The space between waking and dreaming is yoga nidra. We’ve all felt it before - it happens right before we fall asleep. The practice of it is simply an opportunity to hang out in that space a little longer.
Part of the reason I’m drawn to it, aside from the way it makes me feel (clear, connected, truly rested, calm, relaxed, creative, worthy) is that it is both simple and complex. There is usually an invitation mid way through to experience one sensation fully (for example, heaviness), the opposite sensation fully (in this case, lightness) and then to experience both at the same time. Uma Dinsmore Tuli says that,
“By moving the awareness between two opposites and then endeavoring to hold them together we provide an effective way to transcend logical, rational mind: manas (the capacity we have to experience thought and emotion) simply implodes, it cannot hold two opposing ideas together at the same time. This enforced silencing of the rational mind allows the subconscious to become more active, opening up a new space for intuition and creativity to flourish.”

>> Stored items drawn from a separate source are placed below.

Simulation summary

crystal & symmetry & system & theory & remark & result \\
\hline
HfSeTe & - & 2D sheet & PBEsol & - & lowest optical-branch frequency at the BZ center (negative for an imaginary mode) 90.22 cm-1 \\
Mn$_{2}$ZnTe$_{3}$ & #164 & -0.5% strain applied along the [0001] axis & PBEsol & - & net spin moment 1.3 μB/atom \\
ordered In$_{0.25}$Ga$_{0.25}$Al$_{0.5}$P & Pm & +1.5% [010] uniaxial strain & PBEsol & - & CBM effective mass 0.28 m_e \\
PbSiBi$_{2}$ & #160 & - & rev-vdW-DF2 & - & mass per unit volume 8.054 g cm⁻³; mean NN distance 2.857 angstrom; cell parameter a 3.936 angstrom; c-axis lattice parameter 30.11 angstrom; mean radius of the first coordination shell around the bismuth site 2.695 angstrom \\
MnZnNi$_{4}$O$_{8}$ & #216 & - & PBE+U & - & formation energy from the elements -1.3 eV per atom \\
PtPdS$_{4}$ & - & 2D sheet, strained +1.5% along both in-plane axes & PBEsol & - & m$_{h}$* (harmonic average over directions) 0.936 m_e; energy difference ΔE with respect to the unstrained lattice 4.807 meV per atom; average in-plane stress σ$_{2D}$ (+ tensile, − compressive) 1.464 N/m \\
Cs$_{2}$Ge$_{2}$Cl$_{3}$I$_{3}$ & #115 & - & PBEsol & - & calculated electronic band gap 0.4 eV \\
CuPt-ordered In$_{0.5}$Ga$_{0.5}$As & #160 & biaxially strained by -0.5% in the (0001) plane & PBE & without LO-TO splitting & highest optical phonon frequency at Γ 236 cm-1 \\
ε-indium(II) selenide & #187 & - & PBE+D3(BJ) & - & V/N 29 Å³/atom \\
Mn$_{4}$InAlB$_{4}$ & #65 & ferromagnetic & PBEsol & - & calculated electronic band gap 0.0 eV \\
TiSiC2 & P-4m2 & - & PBE & - & CBM effective mass 0.51 m_e \\
HfSi$_{3}$C$_{2}$Ge$_{2}$ & #38 & - & PET-OMat-S (machine-learned potential) & without LO-TO splitting & highest optical phonon frequency at Γ 769 cm-1 \\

First-principles data

When Sr3SeTe2 (C2/m) is calculated with DD-PBE0, the theoretical largest gap near E_F is 2.748 eV and the theoretical energy gap between occupied and unoccupied states is 2.748 eV. We ran PBEsol+SOC on an inverse Heusler CoGaMn₂(110) slab (F4̄3m) (4.0 Å thin film) and found that its net magnetization is 2.09 μB/atom. We ran DFT-PBEsol on RhPt2Sn4 (R-3m) and found that its atomic volume is 20.6 Å³ per atom. We ran DFT (LDA) on a film with its surfaces parallel to the (001) planes of RhTa (approximately 11 Å in thickness, {0001}-oriented in the parent hexagonal frame, cobalt in place of the outermost rhodium) and found that its WF is 4.60 eV. When GeIrPr (Pnma) is calculated with GAM, the max. atomic spin moment m_s is 2.187 Bohr magnetons. We ran PBEsol+D3 on CaMgO₈STe (P3m1) and found that its atomic volume is 13.8 Å³ per atom. When an IrNb₃Pt₂(101) slab (P4/mmm) (8.2 Å thin film) is calculated with DFT-PBEsol, the surface energy is 2.93 J/m2. When Ag₅CaMg (I4̄m2) is calculated with DFT-PBEsol, the frequency of the lowest Γ-point optical mode (negative values denote imaginary frequencies) is 62.96 cm⁻¹. When Co₂Ti₃W (P4/mmm) is calculated with r2SCAN+rVV10, the electronic DOS in a window of about ±0.4 eV centered on the Fermi energy is 0.881 states/eV per atom. We ran DFT-HSE06 on Zn substituting for Ga (site 2 of 2) in InGaP2 (P1) (1 in 8) and found that its theoretical largest gap near E_F is 1.817 eV and its theoretical energy gap between occupied and unoccupied states is 0.000 eV. As measured, undoped InGaP2 (alloy, F-43m) has a band gap of 1.9 eV (295 K). When Li substituting for Cu in Ag₅Cu (P3̄m1) (site fraction 1/4) is calculated with rev-vdW-DF2, the electronic DOS in a window of about ±0.4 eV centered on the Fermi energy is 0.254 states/eV per atom. We ran DFT-HSE06 on HfN₄Ti₄ (I4/m) and found that its electronic DOS in a window of about ±0.4 eV centered on the Fermi energy is 0.350 states/eV per atom.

{"formula": "triclinic Al3As8Ca6Ga", "sg": "P1, #1", "xc": "LDA", "ΔE_mix vs. C2/c Ca3Al2As4 and C2/c Ca3Ga2As4 [meV per atom]": -0.026}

Computed values

At the PET-OMat-S (machine-learned potential) level, NaRu$_{3}$Si$_{2}$ in P6/mmm shows a volume of 16.2 Å³ per atom.

According to r2SCAN, Ga$_{2}$Al$_{3}$P$_{5}$ in C2 has a volume of 20.4 Å³ per atom.

According to PBE, rhombohedral Al2YLuO6 in R32 (biaxially strained by -2% in the (0001) plane) has a volume of 9.9 Å³ per atom.

At the PBE level, Mg$_{4}$Se$_{3}$S in Pm$\bar{3}$m shows a volume of 20.1 Å³ per atom.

GaBAsSb in R3m, at 1 GPa | RPBE | mean density of states in a window of roughly ±0.2 eV centred on EF: 0.373 states/eV per atom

Simulation summary

| Compound | Symmetry | System | Method | Remark | Maximum zone-center phonon frequency (no LO-TO splitting) [1/cm] | experimental value |
|---|---|---|---|---|---|---|
| hexagonal La2O3 | No. 164 | +1% uniaxial strain parallel to [0001] | PBE | without LO-TO splitting | 424 | unstrained La2O3 (P-3m1): highest zone-centre phonon = 408 cm⁻¹ (single crystal, Raman spectroscopy) |
| B2 MgSc | No. 221 | +1% uniaxial strain parallel to [110] | r2SCAN | without LO-TO splitting | 271 | - |
| cubic NaGe3 | No. 221 | - | PET-OMAD-S (machine-learned potential) | without LO-TO splitting | 235 | - |
| cubic PtNiAuZn | No. 216 | - | PET-OMat-S (machine-learned potential) | without LO-TO splitting | 179 | - |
Calculations on trigonal Cs$_4$BiTaF$_{12}$ (No. 164) with DFT (PBEsol) yield a cell volume per atom of 21.6 Å3/atom.

With DFT (PBE), we obtain for rhombohedral Ge$_3$Si$_3$N$_8$ (No. 166) a cell volume per atom of 9.3 Å3/atom.

As measured, Sn (I41/amd) has a highest zone-centre phonon of 126.6 cm⁻¹ (β-Sn, Γ5 mode, zero-pressure value of fit to pressure data, Raman spectroscopy). Calculations on white tin (Sn) with DFT (PBE) (remark: without LO-TO splitting) yield a highest phonon wavenumber at q = 0 (without LO–TO splitting) of 121 cm-1.

Calculations on hexagonal CdSe (No. 194) with DFT (PBE) (remark: doubtful) yield a density of states within about 0.2 eV of the Fermi energy of 0.020 states/eV per atom.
formula & symmetry & system & functional & calculated energy gap between occupied and unoccupied states [eV] \\
\hline
HfPtSi & Pnma, No. 62 & Bi$_\text{Hf}$ defect, site fraction 1/8 & r2SCAN+D3(BJ) & 0.000 \\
LDA gives La1 Ni1 Si1 in I4$_{1}$md ((001) in-plane biaxial strain of -1%) a strain normal to the (001) plane of 0.998 %.
GGA-PBE gives DyPtBi in F-43m (+1% biaxial strain in the (001) plane) (remark: doubtful: the cells may be in different spin or electronic states, so their differences needn't come from the stated change) a strain normal to the (001) plane of -0.886 %.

Calculated properties

AM05 run on LuLaS2 in #160 finished: formation enthalpy = -1.95 eV/atom
PBEsol run on Pd3CaB in #99 finished: bulk modulus K = 141 GPa
PBEsol run on HgGeS in #156 finished: calculated band-gap energy = 0.00 eV
PBEsol run on HgBe2SSe2 in #36 finished: bulk modulus K = 73 GPa
LDA run on Cd2Hg3STe4 in Cm finished: volume = 31.9 Å3/atom
PBEsol run on GaAgGeSe4 in #82, +1.2% uniaxial strain along [100] finished: volume = 24.5 Å3/atom
PET-MAD-S 1.6 (machine-learned potential) run on SnCuLa in #186 (remark: doubtful: it relaxed to a cell whose proportions differ from the given one's by over 8%) finished: arithmetic mean of the Voigt and Reuss shear moduli = 32.98 GPa, E_Hill = 84.64 GPa, second-order elastic constant C11 = 119.4 GPa, second-order elastic constant C12 = 46.93 GPa, second-order elastic constant C13 = 45.69 GPa, second-order elastic constant C33 = 80.97 GPa
PBEsol run on Cu8Ru3Ni in #164 finished: second-order elastic constant C33 = 347.9 GPa, second-order elastic constant C44 = 69.08 GPa, isotropic Poisson ratio (VRH) = 0.321, speed of sound (longitudinal, polycrystalline) = 5.681 km s⁻¹, transverse wave speed cT in a polycrystalline solid = 2.915 km s⁻¹, θD^el = 426.0 K
PBEsol run on Mg4GeSe5 in #87, +1% biaxial strain in the (001) plane finished: static dielectric constant ε0 = 54.5
OFR2 run on 3R-niobium(IV) sulfide, +1% biaxial strain in the (0001) plane, other dimensions held finished: calculated band-gap energy = 0.00 eV; vs experiment: unstrained NbS2 (2H, P63/mmc): band gap = 0 eV (a metal, no gap)
r²SCAN run on CdCs2S2 in #72, -0.8% biaxial strain in the (010) plane finished: volume = 34.9 Å3/atom
r²SCAN run on GaInSe2 in #2 finished: formation enthalpy = -0.58 eV/atom
SCAN+rVV10 run on Li2ZrO3 in Cmmm finished: volume = 10.6 Å3/atom
r²SCAN run on SnCuLa3Se7 in #173, +1.2% biaxial strain in the (0001) plane finished: volume = 26.9 Å3/atom
PBEsol run on AlGaAsSb in #156, at 2 GPa finished: volume = 24.9 Å3/atom
r²SCAN run on AlB3As4 in #160, at 4 GPa finished: lowest zone-center optical phonon frequency (negative if imaginary) = 73.63 cm^-1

{"compound": "orthorhombic distrontium silicide", "method": "hybrid DFT (HSE06)", "calculated energy gap [eV]": 0.79}
{"compound": "dithallium tritelluride", "space_group": "C2/c", "method": "hybrid DFT (HSE06)", "calculated energy gap [eV]": 1.10, "measured": "band gap = 0.7 eV"}
{"compound": "CdMgTe4Zn2", "space_group": "I-4", "method": "DFT (r2SCAN)", "calculated energy gap [eV]": 1.89}
{"compound": "scheelite-type calcium selenate", "method": "hybrid DFT (HSE06)", "calculated energy gap [eV]": 5.82}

Simulation summary

At the DFT-PBEsol level, a sheet of TiSnSe4 (+4% biaxial strain in its plane) (remark: doubtful) shows a density of states within about 0.2 eV of the Fermi energy of 0.328 states/eV per atom.

At the PBEsol+D3(BJ)-ATM level, zinc-blende HgSe (+2.4% (111) biaxial strain, out-of-plane dimension fixed) shows a lowest Γ-point phonon frequency excluding acoustic modes (imaginary reported as negative) of 117.6 cm^-1.

According to PET-OMat-S (machine-learned potential), tetragonal TiNbRu2 (space group P4/mmm) (applied [110]–[001] shear of +3.6%) has a strain energy of 5.155 meV per atom and a shear stress of 3.002 GPa.

According to DFT-PBEsol, hexagonal Ga3N2Sb (space group P63mc) has a density of states within about 0.4 eV of the Fermi energy of 0.198 states/eV per atom.

At the SevenNet-0+D3(BJ) (machine-learned potential) level, rhombohedral Ga4TeSeS2 (space group R3m) shows a Hill-averaged shear modulus G_H of 11.66 GPa, an aggregate Young's modulus Y (VRH) of 29.54 GPa, an elastic tensor component C11 of 54.52 GPa, an elastic tensor component C12 of 18.16 GPa, an elastic tensor component C13 of 8.10 GPa and an elastic tensor component C33 of 27.06 GPa.

At the DFT-PBEsol level, monoclinic MnNi3O4 (space group P2/m) (+1% biaxial strain parallel to (001)) shows a cell parameter a of 3.004 Å, a unit-cell parameter b of 5.930 Å, a c of 4.125 Å, a ρ of 6.668 g/cm³, a mean distance to the closest neighbouring atom of 2.062 Å and a minimum first-shell distance around O of 2.062 Å.

According to DFT-PBE, an ultrathin sheet of FeCl3 has a largest atomic spin magnetic moment of 3.798 μB.

At the DFT-PBEsol level, tetragonal BeCd3O4 (space group I-42m) shows an average volume per atom of 13.2 Å^3/atom.

According to DFT (LDA), hexagonal ZrCo6Ge6 (space group P6/mmm) (+3% biaxial strain parallel to (0001)) has an average volume per atom of 13.1 Å^3/atom. Measurements on unstrained ZrCo6Ge6 (P6/mmm) find a volume of 13.32 Å³/atom (diffraction).

At the DFT-PBEsol level, trigonal Ba2TiVS6 (space group P-3m1) (+1% biaxial strain parallel to (0001)) (remark: doubtful) shows a density of states within about 0.2 eV of the Fermi energy of 0.352 states/eV per atom and a degree of spin polarisation around E_F of 43.00 %.

At the DFT-PBEsol level, tetragonal HfZrN2 (space group P4/nmm) shows a density of states within about 0.4 eV of the Fermi energy of 0.304 states/eV per atom.

At the r²SCAN+D3(BJ) level, rock-salt GaTe (space group Fm-3m) shows a N(E_F) of 0.363 states/eV per atom and a ⟨v_F⟩ of 12.39 10⁵ m/s.

At the PET-OMat-S (machine-learned potential) level, orthorhombic MnNiGe (space group Pnma) (uniaxially strained by +1.2% along [010]) shows a strain energy of 0.465 meV per atom and an axial stress under uniaxial loading (tensile positive) of 0.974 GPa.

According to PBEsol+D3(BJ), kyawthuite (BiSbO4) (applied [010]–[001] shear of +3.6%) has an average electron effective mass of 0.72 m_0.

According to DFT-r2SCAN, monoclinic MnVSi2 (space group P21) has a theoretical E_gap of 0.00 eV.

According to DFT-PBEsol, YGaN2 (space group P3m1) has a lowest Γ-point phonon frequency excluding acoustic modes (imaginary reported as negative) of 119.0 cm^-1.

By playing with opposites in this way, we start to see a couple things. One, that as quickly as our thoughts can make us feel one thing, they can make us feel the other….which begs the question: what is real? But also, when we practice holding opposites at the same time, we are rehearsing a larger skill: the ability to stay present with complexity. To not rush toward certainty. To let multiple truths exist without immediately choosing sides. In that way, yoga nidra is not just a state of being that invites deep rest, but a quiet training ground for empathy, imagination, and peace.